Assignment – According to the text on SMART outcomes, what must an outcome make clear in order to be timebound?

Excerpted passage –

National Audit Office > Successful Commissioning Toolkit > Designing services > SMART outcomes

SMART outcomes

You must express your outcomes in ‘Smart’ terms. ‘Smart’ is an acronym that you may be more familiar with in terms of setting targets. We use it here to remind you to make your outcomes:

  • Specific.  The way you express your outcome must target the issue you are concerned with precisely. For example, if you are concerned with the health of a particular section of society, make that clear in the way you write the outcome.
  • Measurable.  What gets measured gets managed. You must therefore express your outcome in a measurable form. This could be numerical (for example, a percentage improvement in performance) or in another measurable form (such as a ‘yes-or-no’ check; for example, was the flood stopped before it could damage the museum collection?). Some outcomes are harder to measure (especially so-called ‘soft outcomes’) but not impossible. [Note]. And some may take longer to show themselves. For example, increasing a teenager’s confidence (hard to measure) may increase their likelihood of employment (but not until they leave school).
  • Achievable.  You need to set an outcome that will ‘stretch’ the provider. That contributes to getting the best outcome for your money. But you must not set the outcome so far beyond the provider’s capabilities that the outcome demotivates the provider’s staff and may have a ‘rebound’ adverse effect on performance instead.
  • Realistic. You need to set outcomes that are within providers’ reach. For example, if you wish to set outcomes for the wellbeing of older people, it is reasonable to assign an outcome for their health to a health care provider.  But it would be unreasonable to assign to the health provider an outcome for the quality of social housing. You might assign that to the housing association.
  • Timebound.  You must make clear by when the objective is to be achieved.

Supplied information –
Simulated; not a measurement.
{"material": "TaTe4", "space_group": "P4/mcc (124)", "method": "Plane-wave PAW DFT in our DFT code, on a perfect, fully ordered crystal, which may really be disordered, or stable only at another pressure or temperature. The main method, r²SCAN, relaxed it at 0 K within its space group, and searched its primitive cell for a lower electronic or magnetic state. Its Fermi surface is in r²SCAN, PBEsol, LAK (the meta-GGA of Lebeda, Aschebrock and Kümmel), HSE06 and r²SCAN with spin–orbit coupling, all from that structure and any moments, with no further search. Spin–orbit coupling is left out unless it's named. The interpolated bands were cut into sheets at a row of energies, for a thermal mean at 295 K, and Chambers's formula was summed over the electrons' semiclassical orbits on them, without magnetic breakdown. Except in any section on phonons, the scattering isn't calculated. Every state is assumed to have either the same mean free path λ or the same relaxation time, whose size then cancels from the weak-field Hall coefficient.", "definitions": "The Hall tensor R is that of E = (R B) × J, and is negative for electrons. Its mean is a third of its trace. The Hall density is 1/|eR|, from that mean, and counts the carriers only for a single round pocket. ρλ is the resistivity times an equal path, and its mean is that of the mean conductivity. The Hall mobility is the size of the mean R over the mean resistivity, so in an anisotropic metal it mixes directions. It's left out where the anisotropy is extreme, or puts it above the mobility for every choice of axes. The ballistic conductance is per area of the named plane. x lies along a, y in the plane of a and b, and z at right angles to both.", "tests": "Our tests, as shares of a Hall tensor's largest component (or of 0.5e-10 m³/C, if that is more), for assumed scattering: in the main method, finer meshes and sheets moved 4,153 metals' tensors at 0 K by a median 0.2%, nine in ten by 1% or less, and the worst by 56%. Coarser sheets, which stand in where the usual ones fail, moved about 60 mostly small cells' at 295 K by a median of under 1% (the larger ones' by under 2%), and by up to 13%, but for 145% in the most anisotropic. In PBEsol, VASP with BoltzTraP2 repeated 128 cells of up to 8 atoms within a median 3% for equal paths and 5% for equal times, though a tenth were over about 20% off, and the worst 74%. The finer settings moved the mean transverse magnetoresistance at 100 T nm by a median 0.3% of itself and up to 10%, and the coarser ones by up to 7%, where it's over 0.001%. HSE06's k-mesh is twice as coarse as the others', and neither it nor the phonons' meshes were tested.", "lab_check": "Our Hall coefficients missed their lab check, which was fixed beforehand for equal paths. In 15 nonmagnetic compounds at room temperature, two of them silicides and none an aluminide, the main method's differed from the measured ones by a median 61%, with one sign wrong, and 5 of 14 elements' signs were wrong too. For equal times the compounds' differed by 56%, with no sign wrong. With the phonons' own scattering they differed by 39%, with no sign wrong, in the 14 that gave a value. Most of the measurements are of films or were read off figures, and three doubtful ones were left out. Other studies of three of our worst misses, which we looked for only afterwards, differ from those used by up to tenfold and lie nearer to ours, so these figures may overstate our errors up to twofold.", "series": ["The Ta–Te system: Hall coefficients"], "doubts": ["Dispersion may matter to its structure, and was left out, so any weakly bound layers or chains may lie too far apart.", "Some of these results are doubtful; see the notes after them."], "with_the_phonons'_scattering": "Its phonons weren't calculated, so its stability is unchecked too.", "Hall_coefficient_at_295_K_for_assumed_scattering_1e-10_m3_C": {"r²SCAN": {"equal_mean_free_paths": {"field along a": -6.72, "field along c": -27.2, "mean": -13.6}, "equal_relaxation_times": {"field along a": -6.55, "field along c": -34.3, "mean": -15.8}}, "PBEsol": {"equal_mean_free_paths": {"field along a": -6.97, "field along c": -28.2, "mean": -14.1}, "equal_relaxation_times": {"field along a": -6.65, "field along c": -35.6, "mean": -16.3}}, "LAK": {"equal_mean_free_paths": {"field along a": -6.36, "field along c": -26.7, "mean": -13.1}, "equal_relaxation_times": {"field along a": -6.4, "field along c": -33.2, "mean": -15.3}}, "HSE06": {"equal_mean_free_paths": {"field along a": -7.45, "field along c": -26.7, "mean": -13.9}, "equal_relaxation_times": {"field along a": -6.83, "field along c": -34.7, "mean": -16.1}}, "r²SCAN with spin–orbit coupling": {"equal_mean_free_paths": {"field along a": -6.68, "field along c": -30.4, "mean": -14.6}, "equal_relaxation_times": {"field along a": -5.84, "field along c": -37.2, "mean": -16.3}}}, "its_mean_for_equal_paths": {"sign": "All 5 methods with a value have it negative, though they share that assumption.", "range_across_methods_1e-10_m3_C": 1.5, "as_percent_of_their_mean_size": 11.0}, "from_that_mean": {"r²SCAN": {"sign": "as of electrons", "Hall_density_1e22_per_cm3": 0.46, "Hall_density_per_atom": 0.14, "Hall_mobility_for_each_nm_of_path_cm2_V_s": 3.24}, "PBEsol": {"sign": "as of electrons", "Hall_density_1e22_per_cm3": 0.444, "Hall_density_per_atom": 0.135, "Hall_mobility_for_each_nm_of_path_cm2_V_s": 3.33}, "LAK": {"sign": "as of electrons", "Hall_density_1e22_per_cm3": 0.475, "Hall_density_per_atom": 0.144, "Hall_mobility_for_each_nm_of_path_cm2_V_s": 3.16}, "HSE06": {"sign": "as of electrons", "Hall_density_1e22_per_cm3": 0.45, "Hall_density_per_atom": 0.137, "Hall_mobility_for_each_nm_of_path_cm2_V_s": 3.3}, "r²SCAN with spin–orbit coupling": {"sign": "as of electrons", "Hall_density_1e22_per_cm3": 0.428, "Hall_density_per_atom": 0.13, "Hall_mobility_for_each_nm_of_path_cm2_V_s": 3.42}}, "by_band_in_r²SCAN_for_equal_paths": {"about": "The bands near the Fermi level, upwards in energy, but for those with next to no part. Two that a screw axis sticks together on a face of the zone count as one.", "bands": [{"percent_of_the_conductivity": 46.3, "part_of_the_mean_Hall_coefficient_1e-10_m3_C": 5.55}, {"percent_of_the_conductivity": 53.7, "part_of_the_mean_Hall_coefficient_1e-10_m3_C": -19.1}]}, "magnetoresistance": {"about": "The rise of the resistivity in a field, in % and to no finer than 0.001, for equal paths. It depends only on the field times the path. A mean is over fields and currents along x, y and z. These values have no lab check.", "transverse_mean": {"r²SCAN": {"100 T nm": 1.4, "1000 T nm": 36.0}, "PBEsol": {"100 T nm": 1.7, "1000 T nm": 42.0}, "LAK": {"100 T nm": 1.4, "1000 T nm": 35.0}, "HSE06": {"100 T nm": 1.4, "1000 T nm": 32.0}, "r²SCAN with spin–orbit coupling": {"100 T nm": 1.3, "1000 T nm": 37.0}}, "longitudinal_mean": {"r²SCAN": {"100 T nm": 0.76, "1000 T nm": 19.0}, "PBEsol": {"100 T nm": 0.83, "1000 T nm": 21.0}, "LAK": {"100 T nm": 0.74, "1000 T nm": 18.0}, "HSE06": {"100 T nm": 0.71, "1000 T nm": 18.0}, "r²SCAN with spin–orbit coupling": {"100 T nm": 0.66, "1000 T nm": 19.0}}, "in_r²SCAN_at_100_T_nm": {"field along x": {"current along x": 1.1, "current along y": 2.0, "current along z": 1.2}, "field along y": {"current along x": 2.0, "current along y": 1.1, "current along z": 1.2}, "field along z": {"current along x": 1.1, "current along y": 1.1, "current along z": 0.16}}}, "Fermi_surface": {"r²SCAN": {"rho_lambda_1e-16_ohm_m2": {"along a": 69.7, "along c": 23.3, "mean": 41.9}, "mean_speed_1e5_m_s": 5.04, "ballistic_conductance_1e15_S_m2": {"(001)": 0.25, "(100)": 0.123, "(110)": 0.122, "(101)": 0.205, "(111)": 0.182}}, "PBEsol": {"rho_lambda_1e-16_ohm_m2": {"along a": 72.7, "along c": 23.0, "mean": 42.3}, "mean_speed_1e5_m_s": 4.6, "ballistic_conductance_1e15_S_m2": {"(001)": 0.252, "(100)": 0.121, "(110)": 0.121, "(101)": 0.204, "(111)": 0.18}}, "LAK": {"rho_lambda_1e-16_ohm_m2": {"along a": 67.2, "along c": 23.6, "mean": 41.6}, "mean_speed_1e5_m_s": 5.2, "ballistic_conductance_1e15_S_m2": {"(001)": 0.249, "(100)": 0.127, "(110)": 0.125, "(101)": 0.205, "(111)": 0.183}}, "HSE06": {"rho_lambda_1e-16_ohm_m2": {"along a": 73.1, "along c": 22.7, "mean": 42.0}, "mean_speed_1e5_m_s": 5.93, "ballistic_conductance_1e15_S_m2": {"(001)": 0.253, "(100)": 0.118, "(110)": 0.117, "(101)": 0.208, "(111)": 0.183}}, "r²SCAN with spin–orbit coupling": {"rho_lambda_1e-16_ohm_m2": {"along a": 71.1, "along c": 23.7, "mean": 42.7}, "mean_speed_1e5_m_s": 4.7, "ballistic_conductance_1e15_S_m2": {"(001)": 0.245, "(100)": 0.121, "(110)": 0.12, "(101)": 0.202, "(111)": 0.178}}}, "at_0_K": {"Hall_coefficient_1e-10_m3_C": {"r²SCAN": {"equal_mean_free_paths": {"field along a": -6.82, "field along c": -27.6, "mean": -13.8}, "equal_relaxation_times": {"field along a": -6.5, "field along c": -34.9, "mean": -16.0}}, "PBEsol": {"equal_mean_free_paths": {"field along a": -7.31, "field along c": -30.0, "mean": -14.9}, "equal_relaxation_times": {"field along a": -6.6, "field along c": -36.8, "mean": -16.7}}, "LAK": {"equal_mean_free_paths": {"field along a": -6.44, "field along c": -27.0, "mean": -13.3}, "equal_relaxation_times": {"field along a": -6.35, "field along c": -33.6, "mean": -15.4}}, "HSE06": {"equal_mean_free_paths": {"field along a": -7.51, "field along c": -26.9, "mean": -14.0}, "equal_relaxation_times": {"field along a": -6.79, "field along c": -35.0, "mean": -16.2}}, "r²SCAN with spin–orbit coupling": {"equal_mean_free_paths": {"field along a": -6.81, "field along c": -30.9, "mean": -14.8}, "equal_relaxation_times": {"field along a": -5.78, "field along c": -37.9, "mean": -16.5}}}, "largest_change_of_a_component_with_finer_meshes_and_sheets_in_r²SCAN": {"equal_mean_free_paths": {"1e-10_m3_C": 0.041, "percent_of_the_largest_component": 0.1}, "equal_relaxation_times": {"1e-10_m3_C": 0.056, "percent_of_the_largest_component": 0.2}}}, "copper_calculated_likewise": {"Hall_coefficient_at_295_K_1e-10_m3_C": {"with_the_phonons'_scattering": {"r²SCAN": -0.399, "PBEsol": -0.389, "RPBE": -0.477}, "equal_mean_free_paths": {"r²SCAN": -0.357, "PBEsol": -0.358, "LAK": -0.35, "HSE06": -0.375}, "equal_relaxation_times": {"r²SCAN": -0.452, "PBEsol": -0.453, "LAK": -0.444, "HSE06": -0.472}}, "transverse_magnetoresistance_at_100_T_nm_percent": {"r²SCAN": 0.027, "PBEsol": 0.027, "LAK": 0.027, "HSE06": 0.028}}, "structure_in_r²SCAN": {"conventional_cell": {"lengths_A": [6.6183, 6.6183, 6.9246], "angles_deg": [90.0, 90.0, 90.0]}, "primitive_vectors_A": [[6.6183, 0.0, 0.0], [0.0, 6.6183, 0.0], [0.0, 0.0, 6.9246]], "fractional_sites": [["Ta", 0.0, 0.0, 0.25], ["Ta", 0.0, 0.0, 0.75], ["Te", 0.1383, 0.3216, 0.0], ["Te", 0.8617, 0.6784, 0.0], ["Te", 0.6784, 0.1383, 0.0], ["Te", 0.3216, 0.8617, 0.0], ["Te", 0.8617, 0.3216, 0.5], ["Te", 0.1383, 0.6784, 0.5], ["Te", 0.3216, 0.1383, 0.5], ["Te", 0.6784, 0.8617, 0.5]]}, "notes_on_the_results": {"doubts": ["In r²SCAN its ρλ differs 3-fold between directions, so a polycrystal's Hall coefficient can lie far from this mean."]}, "run_times": ["r²SCAN relaxation of the crystal, with a search for lower electronic states, in our DFT code (10 atoms): 99 s on 32 vCPUs (AMD EPYC 9755).", "r²SCAN Fermi sheets at 295 K, with their orbits in a magnetic field, in our DFT code (10 atoms): 204 s on 16 vCPUs (Intel Xeon).", "r²SCAN Fermi sheets at 0 K, with their orbits in a magnetic field, in our DFT code, 2 runs (10 atoms): 58 to 96 s each on 16 vCPUs (Intel Xeon).", "PBEsol Fermi sheets at 295 K, with their orbits in a magnetic field, in our DFT code (10 atoms): 74 s on 16 vCPUs (AMD EPYC).", "PBEsol Fermi sheets at 0 K, with their orbits in a magnetic field, in our DFT code (10 atoms): 17 s on 16 vCPUs (AMD EPYC).", "LAK Fermi sheets at 295 K, with their orbits in a magnetic field, in our DFT code (10 atoms): 53 s on 16 vCPUs (AMD EPYC).", "LAK Fermi sheets at 0 K, with their orbits in a magnetic field, in our DFT code (10 atoms): 81 s on 16 vCPUs (Intel Xeon).", "HSE06 Fermi sheets at 295 K, with their orbits in a magnetic field, in our DFT code (10 atoms): 99 s on 16 vCPUs (Intel Xeon).", "HSE06 Fermi sheets at 0 K, with their orbits in a magnetic field, in our DFT code (10 atoms): 97 s on 16 vCPUs (Intel Xeon).", "r²SCAN with spin–orbit coupling Fermi sheets at 295 K, with their orbits in a magnetic field, in our DFT code (10 atoms): 116 s on 16 vCPUs (AMD EPYC).", "r²SCAN with spin–orbit coupling Fermi sheets at 0 K, with their orbits in a magnetic field, in our DFT code (10 atoms): 109 s on 16 vCPUs (Intel Xeon)."]}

Output – By when the objective is to be achieved.